[Directions]
Check these statements against the text on New Year's resolutions about money below. For each one, write yes if it agrees with the text or no if it does not, and quote the deciding words exactly.
1. Less than half of the New Year's resolutions made in 2021 had to do with saving money.
2. After a wedding, the payroll processor or HR is responsible for changing a worker's status without being told.
3. The joint-filing couple who withdraw $60,000 from IRAs have an effective tax rate of 12%.

[Selected excerpt]
☆ ☆ ☆ ☆ ☆ ☆ ☆

Five Personal Finance New Year's Resolutions

| January 19, 2022

New Year’s resolutions can be challenging. About 35% of people in the USA stuck to their resolutions for 2021, which is great, but that means 65% of us let some or all of our resolutions drop. Of all the New Year’s resolutions made in 2021, 44% related to saving money. As we head into 2022, here are some resolutions related to your money that are relatively easy to keep, especially if you start now:

  1. Don’t over or underpay your taxes. A common source of tax overpayments is married individuals continuing to mark themselves as single on their tax withholding forms at work. When you get married, it’s entirely up to you to update your status with your payroll processor or HR. If you have any taxable payments, such as annuity distributions, social security, or IRA withdrawals with a set tax withholding amount, make sure your withholding settings reflect your effective tax rate and not just the marginal tax bracket you are in. For example, a joint-filing married couple withdrawing $60,000 from IRAs (with no other taxable income) is in the 12% tax bracket but their effective tax rate is only 6.3%. Underpayments tend to come from inversion of the above scenarios: make sure you aren’t withholding too little at work or from other income sources, and, if you have income from which withholding is not possible, be prepared to make estimated tax payments.

☆ ☆ ☆ ☆ ☆ ☆ ☆

[Extracted information]
First-principles data

A (11-20) slab of ZrCuGa [P-6m2, #187] (10.4 Å film) was studied in r²SCAN+D3(BJ)-ATM, where its calculated band gap equals 0.00 eV. Within DFT (r2SCAN), a (100) slab of AgInBi [Immm, #71] (4.2 Å film) is found to have a surface energy of 0.49 J/m2. Within DFT (r2SCAN), a neutral germanium self-interstitial in Ca2Ir3PdGe4 [P-4m2, #115] (30-atom cell, from the pure elements) is found to have a formation energy of 2.20 eV. A neutral tellurium monovacancy (next to 1 Cr and 3 Cu) in BaCuCrTe3 [P21/m, #11] (24-atom cell, from the pure elements) was studied in PET-OMat-S (machine-learned potential), where its formation energy equals 2.42 eV. Tantalum-site antimony in NaBa3TaO6 [R-3c, #167] (1 in 4) was studied in DFT (PBEsol), where its calculated widest gap near the Fermi level equals 3.575 eV and its calculated gap between filled and empty levels equals 3.575 eV. VB [Pnma, #62] was studied in PBEsol+DMFT, where its calculated band gap equals 0.00 eV. As measured, VB (Cmcm) has a band gap of 0 eV (metallic, no gap). Tantalum-site zirconium (site 2 of 2) in Ta3N5 [Cmcm, #63] (1 in 18) was studied in AM05 (remark: doubtful: it includes the strain energy of another functional's geometry), where its substitution energy equals 0.41 eV. Within hybrid DFT (HSE06), BaSr3Ca4Bi4S2 [Amm2] is found to have an energy of mixing from Sr2Ca2Bi2S and Ba2Ca2Bi2S in the I4/mmm structure of 2.126 meV/atom. Within TPSSh, UPd2S4 [C2/c, #15] is found to have a largest spin moment on one atom of 2.009 μB. Within DFT (PBEsol), a (100) slab of Cs2PbCl2At2 [I4/mmm, #139] (8.5 Å film) is found to have an ionization energy of 5.01 eV. A (010)-oriented film of MoRuNi (about 8 Å thick (on the ordered crystal's own axes), with Cu for the outermost Ni) was studied in HISS, where its calculated band gap equals 0.00 eV. Cd3Zn2Se2Te3 [Imm2] was studied in r²SCAN+rVV10, where its hole mass (harmonic mean over directions) equals 0.236 m_e.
Within PBE+D3(BJ), BaSrF2Cl2 (Imma) (+0.5% uniaxial strain along [010]) is found to have a calculated band gap of 5.66 eV.

Within GGA-PBEsol, PdMnSb (I-4m2) (remark: not the ground state) is found to have a ρ of 8.135 g/cm^3, a mean nearest-neighbour distance of 2.658 Å, a unit-cell parameter a of 4.370 Å, a c of 6.052 Å and a Pd-site bond length averaged over the 8 nearest neighbours of 2.658 Å.

Within r²SCAN, wurtzite GaN is found to have a unit-cell parameter a of 3.183 Å, a c of 5.184 Å, a ρ of 6.114 g/cm^3 and a mean nearest-neighbour distance of 1.946 Å. As measured, it has a = 3.19, c = 5.18 Å (hexagonal) and a density of 6.15 g/cm³ (wurtzite).

GeSi7C8 (Cm) (on the lattice of SnSi7C8) was studied in GFN1-xTB (tight binding), where its calculated band gap equals 2.50 eV.

8H-SiC was studied in GGA-PBE, where its average volume per atom equals 10.5 Å3/atom. In experiments on it, the volume is 10.34 Å³/atom (8-layer polytype, diffraction).

Within GGA-PBE, trigonal Al$_2$Cr$_3$Ta$_5$C$_6$ (P3m1, No. 156) (+3% equibiaxial strain in (0001)) is found to have a lattice strain Δd/d$_0$ of the (0001) planes of -2.361 %.

Within PET-OMat-S (machine-learned potential), HfTi2N3 (P-3m1) (-0.5% uniaxial strain along [0001]) is found to have an average volume per atom of 10.3 Å3/atom.

Within rSCAN, orthorhombic CdCO$_3$ (Pnma, No. 62) is found to have an electron effective mass m* of 0.61 m_0.

Within GGA-PBE, zinc-blende InP (F-43m) (+0.5% biaxial strain in the (001) plane) is found to have an energy difference ΔE with respect to the unstrained lattice of 0.340 meV per atom and a direction-averaged in-plane stress σ$_{ip}$ (positive for tension) of 0.417 GPa.

Within MS2, rocksalt NaCl is found to have an average volume per atom of 21.9 Å3/atom. In the lab, it shows a volume of 22.42 Å³/atom (295 K, diffraction).

rhombohedral Bi$_2$SeTe$_2$ (R3m, No. 160) was studied in PBE+D3(BJ), where its average volume per atom equals 31.6 Å3/atom.

Within rSCAN, ZB GaAs is found to have an average volume per atom of 22.7 Å3/atom. When it is measured, the volume is 22.59 Å³/atom (diffraction).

☆ ☆ ☆ ☆ ☆ ☆ ☆

[Written reply]
1. Yes: "44% related to saving money"
2. No: "entirely up to you to update your status with your payroll processor or HR"
3. No: "their effective tax rate is only 6.3%"